Henderson searches for efficiency in closer role

Henderson searches for efficiency in closer role

LOS ANGELES -- Jim Henderson is getting the job done as the Brewers' closer, but has been forced to work a bit harder than he would like.

Henderson converted each of his first six save opportunities after taking over for John Axford and entered Sunday with an 0.82 ERA. That's very good. What's not so good, manager Ron Roenicke noted, are Henderson's pitch counts, which have topped 20 in three of his saves, including a 30-pitch effort against the Cubs on April 8.

Saturday's save against the Dodgers required 23 pitches, though five were thrown after third baseman Yuniesky Betancourt's error on what could have been a game-ending groundout. Henderson was more upset about the seven pitches he threw five batters earlier, when he walked Nick Punto with the dangerous Adrian Gonzalez on deck.

"That can't happen," Henderson said. "I have to improve those areas. I have to get the guys I need to get out, go after them. That was my goal when I talked to you guys earlier, to not beat myself. I have to work on that."

It's mostly a matter of mechanics, Henderson said.
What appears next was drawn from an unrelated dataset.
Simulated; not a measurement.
{"formula": "Ta5Mo4Co", "space_group": "P4/mmm", "property": "relaxed structure and formation energy", "method": {"name": "r²SCAN", "program": "dft", "known_error": "On magnetic metals in our tests, it missed measured formation enthalpies by 0.08 eV per atom and volumes by 2% on average. Its competing phases and elements may have used one too. Put on one zero, their energies agreed within 0.13 meV per atom in nine of ten, but about one magnetic run in fifty ended in another state."}, "notes": ["A learned potential took the relaxation's first steps, and DFT finished it. No distortion of lower symmetry was looked for, except any that an order of spins or orbitals brings, so the crystal may be unstable against one.", "The values with spin–orbit coupling rest on a further run, with no atom moved and the spins started along c. All the others leave it out.", "The hull is built from a list of measured and predicted phases of these elements, in the same method. Most of those were relaxed by a learned potential and then loosely by DFT, which in a few left the potential's cell as it was.", "In our tests the cohesive energies of 22 transition metals missed by 0.4 eV per atom on average, and a compound carries its elements' errors in proportion.", "The states at the Fermi level are averaged over about 0.1 eV.", "A label such as Ta1 counts that element's sites, in the structure's order.", "The formation energy is relative to bcc Ta, bcc Mo and ferromagnetic fcc Co (lower in r²SCAN than its usual form).", "Our list of phases has no other structure of this formula, so none was compared.", "r²SCAN puts the magnetic metals Cr, Fe and Co too low in energy beside many of their compounds, so one that has been made can seem unstable, most of all where that element is among its competing phases. In our tests, the formation energies of CoSb, Co₂P, Zr₂Co, HfCo₂, FeGe, FeSi and Cr₃Si lay about 0.1 to 0.2 eV per atom above measured ones, but those of Pt's alloys with Cr or Fe (CrPt₃, FePt, FePt₃ and Fe₃Pt) lay about as far below.", "A non-collinear magnetic order, of which none was calculated, may be lower.", "r²SCAN can give a metal moments that are too large, or that the real one lacks, and can choose the wrong order."], "caution": "Some of these results are doubtful; see the notes after them.", "structure": {"cell": {"a": 3.203, "c": 15.828}, "sites": [["Ta", "1a", 0, 0, 0], ["Ta", "2g", 0, 0, 0.2044], ["Ta", "2g", 0, 0, 0.405], ["Mo", "2h", 0.5, 0.5, 0.1017], ["Mo", "2h", 0.5, 0.5, 0.3063], ["Co", "1d", 0.5, 0.5, 0.5]], "relaxed_in": "r²SCAN", "before_relaxation": {"source": "a calculated one from the Alexandria database", "space_group": "P4/mmm", "cell": {"a": 3.217, "c": 15.868}, "sites": [["Ta", "1a", 0, 0, 0], ["Ta", "2g", 0, 0, 0.2049], ["Ta", "2g", 0, 0, 0.4059], ["Mo", "2h", 0.5, 0.5, 0.1021], ["Mo", "2h", 0.5, 0.5, 0.3077], ["Co", "1d", 0.5, 0.5, 0.5]]}}, "values": {"formation_energy_eV_per_atom": -0.181, "energy_above_hull_meV_per_atom": 19, "cohesive_energy_eV_per_atom": 6.88, "band_gap_eV": 0.0, "states_at_fermi_level_per_eV_per_atom": 0.66, "unenhanced_sommerfeld_coefficient_mJ_per_K2_per_mol_of_atoms": 1.56, "density_g_per_cm3": 13.78, "volume_Å3_per_atom": 16.24, "magnetic_order": "ferromagnetic", "kind_of_order_is_decided_in_this_method": false, "net_moment_μB_per_formula_unit": 1.22, "formation_energy_with_spin_orbit_eV_per_atom": -0.19, "band_gap_with_spin_orbit_eV": 0.0, "states_at_fermi_level_with_spin_orbit_per_eV_per_atom": 0.65, "dimensions_of_bonding": 3, "is_polar": false, "nearest_neighbours_Å": {"Ta–Co": 2.72, "Ta–Mo": 2.75}, "neighbours": {"Ta1": "8 Mo at 2.78 Å and 6 Ta (4 at 3.20 and 2 at 3.23 Å)", "Ta2": "8 Mo (4 at 2.78 and 4 at 2.79 Å) and 6 Ta (1 at 3.17, 4 at 3.20 and 1 at 3.23 Å)", "Ta3": "4 Co at 2.72 Å, 4 Mo at 2.75 Å and 6 Ta (1 at 3.01, 1 at 3.17 and 4 at 3.20 Å)", "Mo1": "8 Ta (4 at 2.78 and 4 at 2.79 Å) and 6 Mo (4 at 3.20, 1 at 3.22 and 1 at 3.24 Å)", "Mo2": "8 Ta (4 at 2.75 and 4 at 2.78 Å), 1 Co at 3.07 Å and 5 Mo (4 at 3.20 and 1 at 3.24 Å)", "Co": "8 Ta at 2.72 Å, 2 Mo at 3.07 Å and 4 Co at 3.20 Å"}, "lowest_mixture_of_other_formulas": [{"formula": "TaMo", "space_group": "Pm-3m", "share_of_atoms": 0.8, "formation_energy_eV_per_atom": -0.199, "structure_is_from": "OQMD"}, {"formula": "TaCo", "space_group": "Pm-3m", "share_of_atoms": 0.2, "formation_energy_eV_per_atom": -0.207, "structure_is_from": "the Materials Project"}], "energy_above_that_mixture_meV_per_atom": 19}, "notes_on_the_results": {"notes": ["The relaxed crystal is itself among the listed phases, one from Alexandria.", "The magnetic order is undecided, since the lowest states are too close to rank with confidence."]}, "run_times": {"relaxation_and_ground_state": ["The learned potential PET-OMat, first guess at the structure, which DFT may not use (10 atoms): 13 s on 4 vCPUs (AMD EPYC).", "r²SCAN single point, 12 runs: from 6 s (10 atoms, 50 k-points, spin-polarised) to 1.7 min (40 atoms, 121 k-points, spin-polarised, light settings) on 4 vCPUs, summing to 9.9 min.", "r²SCAN single point (40 atoms, 64 k-points, spin-polarised, light settings): 4 s on one H100 GPU.", "r²SCAN single point (40 atoms, 128 k-points, spin-polarised): 2.4 min on 16 vCPUs (AMD EPYC).", "r²SCAN relaxation (10 atoms, 256 k-points, spin-polarised, 5 steps): 25 s on 4 vCPUs (Intel Xeon 6975P-C).", "r²SCAN relaxation (40 atoms, 56 k-points, spin-polarised, 6 steps): 3.0 min on 16 vCPUs (Intel Xeon).", "r²SCAN relaxation (40 atoms, 128 k-points, spin-polarised, 4 steps): 7 s on one H100 GPU.", "r²SCAN single point with band energies (10 atoms, 512 k-points, bands at 145 k-points, spin-polarised): 1.8 min on 4 vCPUs (Intel Xeon Platinum 8223CL).", "r²SCAN single point with density of states (10 atoms, 162 k-points, 1,296-point k-mesh for the density of states, spin-polarised): 48 s on 4 vCPUs (Intel Xeon Platinum 8488C).", "r²SCAN+SOC single point with density of states (10 atoms, 162 k-points, 1,296-point k-mesh for the density of states): 95 s on 16 vCPUs (AMD EPYC).", "Together these used 2.7 vCPU-hours and 11 s of an H100."]}}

"With my delivery and how funky it is, it's all about timing," he said. "If one little thing is off in my delivery, it causes it to go up and away to the lefty. I have to make sure that arm is in the right position and everything."

He added, "I thought about it last night, and the positive of it is that I'm not as sharp as I [can be], but I'm getting the job done."
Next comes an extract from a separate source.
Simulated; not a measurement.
{"formula": "Ca2Zn5Si", "space_group": "Cmcm", "property": "relaxed structure and formation energy", "method": {"name": "r²SCAN", "program": "dft", "known_error": "On alloys and other crystals with few anions or none in our tests, it missed measured formation enthalpies by 0.05 eV per atom and volumes by 1.5% on average. Its competing phases and elements may have used any of our builds. Put on one zero, their energies agreed within 0.13 meV per atom in nine of ten, but about one magnetic run in fifty ended in another state."}, "notes": ["A learned potential took the relaxation's first steps, and DFT finished it. No distortion of lower symmetry was looked for, except any that an order of spins or orbitals brings, so the crystal may be unstable against one.", "The hull is built from a list of measured and predicted phases of these elements, in the same method. Most of those were relaxed by a learned potential and then loosely by DFT, which in a few left the potential's cell as it was.", "The states at the Fermi level are averaged over about 0.1 eV.", "A label such as Ca1 counts that element's sites, in the structure's order.", "The formation energy is relative to fcc Ca, hcp Zn and diamond Si.", "Our list of phases has no other structure of this formula, so none was compared."], "structure": {"cell": {"a": 4.382, "b": 15.732, "c": 8.804}, "sites": [["Ca", "4a", 0, 0, 0], ["Ca", "4c", 0, 0.199, 0.25], ["Zn", "4c", 0, 0.4029, 0.25], ["Zn", "8f", 0, 0.1862, 0.6085], ["Zn", "8f", 0, 0.3506, 0.5223], ["Si", "4c", 0, 0.5583, 0.25]], "relaxed_in": "r²SCAN", "before_relaxation": {"source": "a calculated one from the Alexandria database", "space_group": "Cmcm", "cell": {"a": 4.41, "b": 15.981, "c": 8.884}, "sites": [["Ca", "4a", 0, 0, 0], ["Ca", "4c", 0, 0.1974, 0.25], ["Zn", "4c", 0, 0.4027, 0.25], ["Zn", "8f", 0, 0.1878, 0.6076], ["Zn", "8f", 0, 0.3523, 0.5245], ["Si", "4c", 0, 0.5559, 0.25]]}}, "values": {"formation_energy_eV_per_atom": -0.327, "energy_above_hull_meV_per_atom": 43, "cohesive_energy_eV_per_atom": 2.35, "band_gap_eV": 0.0, "states_at_fermi_level_per_eV_per_atom": 0.52, "unenhanced_sommerfeld_coefficient_mJ_per_K2_per_mol_of_atoms": 1.24, "density_g_per_cm3": 4.76, "volume_Å3_per_atom": 18.97, "magnetic_order": "none", "dimensions_of_bonding": 3, "is_polar": false, "nearest_neighbours_Å": {"Zn–Si": 2.44, "Zn–Zn": 2.49, "Ca–Zn": 3.07}, "neighbours": {"Ca1": "10 Zn (2 at 3.08, 4 at 3.22 and 4 at 3.46 Å) and 4 Si at 3.24 Å", "Ca2": "13 Zn at 3.07 to 3.38 Å and 2 Si at 3.11 Å", "Zn1": "1 Si at 2.44 Å, 6 Zn (2 at 2.53 and 4 at 2.88 Å) and 5 Ca (1 at 3.21 and 4 at 3.46 Å)", "Zn2": "6 Zn at 2.49 to 2.88 Å and 4 Ca (1 at 3.08, 2 at 3.10 and 1 at 3.16 Å)", "Zn3": "1 Si at 2.46 Å, 4 Zn (1 at 2.53, 2 at 2.54 and 1 at 2.70 Å) and 5 Ca (2 at 3.07, 2 at 3.22 and 1 at 3.38 Å)", "Si": "3 Zn (1 at 2.44 and 2 at 2.46 Å) and 6 Ca (2 at 3.11 and 4 at 3.24 Å)"}, "shortest_distances_of_other_pairs_Å": {"Ca–Ca": 3.83}, "lowest_mixture_of_other_formulas": [{"formula": "CaZn5", "space_group": "P6/mmm", "share_of_atoms": 0.5, "formation_energy_eV_per_atom": -0.263, "structure_is_from": "the Materials Project"}, {"formula": "CaZnSi", "space_group": "P6_3/mmc", "share_of_atoms": 0.375, "formation_energy_eV_per_atom": -0.53, "structure_is_from": "the Materials Project"}, {"formula": "CaZn2", "space_group": "Imma", "share_of_atoms": 0.125, "formation_energy_eV_per_atom": -0.318, "structure_is_from": "the Materials Project"}], "energy_above_that_mixture_meV_per_atom": 43}, "notes_on_the_results": {"notes": ["The relaxed crystal is itself among the listed phases, one from Alexandria.", "No lower state came from starting with parallel spins."]}, "run_times": {"relaxation_and_ground_state": ["The learned potential PET-MAD, first guess at the structure, which DFT may not use (16 atoms): 9 s on 4 vCPUs (Intel Xeon).", "r²SCAN single point, 2 runs (16 atoms): 13 s (120 k-points, light settings) and 30 s (40 k-points, spin-polarised) on 4 vCPUs (AMD EPYC).", "r²SCAN single point, 3 runs (16 atoms): from 9 s (120 k-points, spin-polarised, light settings) to 14 s (288 k-points) on 16 vCPUs (AMD EPYC), summing to 34 s.", "r²SCAN relaxation, 2 runs (16 atoms): 16 s (144 k-points, 5 steps) and 18 s (288 k-points, 3 steps) on 16 vCPUs (AMD EPYC).", "r²SCAN single point with band energies (16 atoms, 160 k-points, bands at 166 k-points): 25 s on 16 vCPUs (AMD EPYC).", "Together these used 28 vCPU-minutes."]}}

He is also enjoying the role, though Henderson has been clear that he would like to see Axford win it back at some point. Their relationship is similar to the one Axford had with Trevor Hoffman in 2010, when Axford took over amid Hoffman's early-season struggles and essentially never let the job go.

When the Brewers visited San Diego last week, the trio went to lunch together.

"Ax told me, 'Hey, we're going to lunch if you want to go.' Any human being in the world is not going to pass that up," Henderson said. "Trevor said to Ax, 'Now you know how it feels.' It was a good compliment to me, and it was probably good that we could joke about it."